Text-inspectors (book review)

by ANDREW O’HAGAN

No Place to Hide: Edward Snowden, the NSA and the Surveillance State by Glenn Greenwald, Hamish Hamilton, 259 pp, £20.00

Mostly he remained inconceivably calm. Even now, with the clock winding down on his freedom, Snowden still went to bed at 10.30, as he had every night during my time in Hong Kong. While I could barely catch more than two hours of restless sleep at a time, he kept consistent hours. ‘Well, I’m going to hit the hay,’ he would announce casually each night before retiring for seven and a half hours of sound sleep, appearing completely refreshed the next day.

When we asked him about his ability to sleep so well under the circumstances, Snowden said that he felt profoundly at peace with what he had done and so the nights were easy. ‘I figure I have very few days left with a comfortable pillow,’ he joked, ‘so I might as well enjoy them.’

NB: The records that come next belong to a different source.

| Crystal | Symmetry | Case | Functional | Remark | Transition level above valence band (0/-1) [eV] |
|---|---|---|---|---|---|
| F12NiV2 | R-3 | Si_V center | ML-HSE06 hybrid DFT | further charges may be stable | 2.00 |
| As4Be2GeSi | I-4 | Al_Ge center | ML-HSE06 hybrid DFT | further charges may be stable | 0.04 |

Task: estimate the ML-DFT (r2SCAN) result for ZnTiB2O6 (R-3, no. 148).
Answer: B_0 177 GPa

Task: estimate the ML-DD-RSH-CAM result for the Cu interstitial in Si (silicon) (Cmcm, no. 63) (remark: further charges may be stable).
Answer: (+/0) level relative to the valence band maximum 0.97 eV

Task: estimate the ML-r²SCAN with HSE06 band edges result for the silicon(001)–ScNi2 interface, with Mg segregated at the interface (remark: this method failed a lab check).
Answer: Schottky barrier Φ_n 0.35 eV

Q: What does ML-r²SCAN+rVV10 with HSE06 band edges give for the iridium(100)/monolayer hafnium disulfide junction (remark: this method failed a lab check)?
A: The Schottky barrier Φ_n is 0.67 eV.

Q: What does ML-hybrid DFT (HSE06) give for MoIrO4 (Cmcm, no. 63)?
A: The estimated energy band gap is 0.20 eV.

Q: What does ML-r²SCAN+rVV10 give for BaSb2S4 (Pnma, no. 62)?
A: The heat of formation is -0.98 eV per atom.

Q: What does ML-r²SCAN+rVV10 with HSE06 band edges give for Pna2_1 magnesium silicon nitride (100) contacted by Pnma Pd3B(010) (remark: this method failed a lab check)?
A: The Schottky barrier Φ_n is 3.47 eV.

Task: estimate the ML-r²SCAN+rVV10 result for amorphous hafnium silicon aluminum oxynitride (Si/(Hf+Si+Al) = 0.17, Al/(Hf+Si+Al) = 0.13, N/(N+O) = 0.5) (remark: a learned potential made the glass).
Answer: mass per unit volume 8.29 g/cm3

Glenn Greenwald expresses his bafflement and the reader can share it. The journalist is in a panic – about security, about deadlines, about being scooped, about being misunderstood – while the source is cool and inscrutable. Snowden later told the Guardian’s editor, Alan Rusbridger, that if ‘I end up in chains in Guantánamo Bay … I can live with it’. Greenwald is a former constitutional and human rights lawyer, and now a journalist who isn’t afraid to point the finger at the conventional and the powerful. Snowden came in search of him. At first, Greenwald thought him another nutter – it’s a world of nutters – until the filmmaker Laura Poitras showed him some emails. In one of them, we see the degree of Snowden’s commitment. All his predictions came true, and he was ready from the beginning to see the plan through, at whatever cost to himself. He had it all worked out. The shock after the first revelations, he wrote,

will provide the support needed to build a more equal internet, but this will not work to the advantage of the average person unless science outpaces law. By understanding the mechanisms through which our privacy is violated, we can win here … In the end, we must enforce a principle whereby the only way the powerful may enjoy privacy is when it is the same kind shared by the ordinary: one enforced by the laws of nature, rather than the policies of man.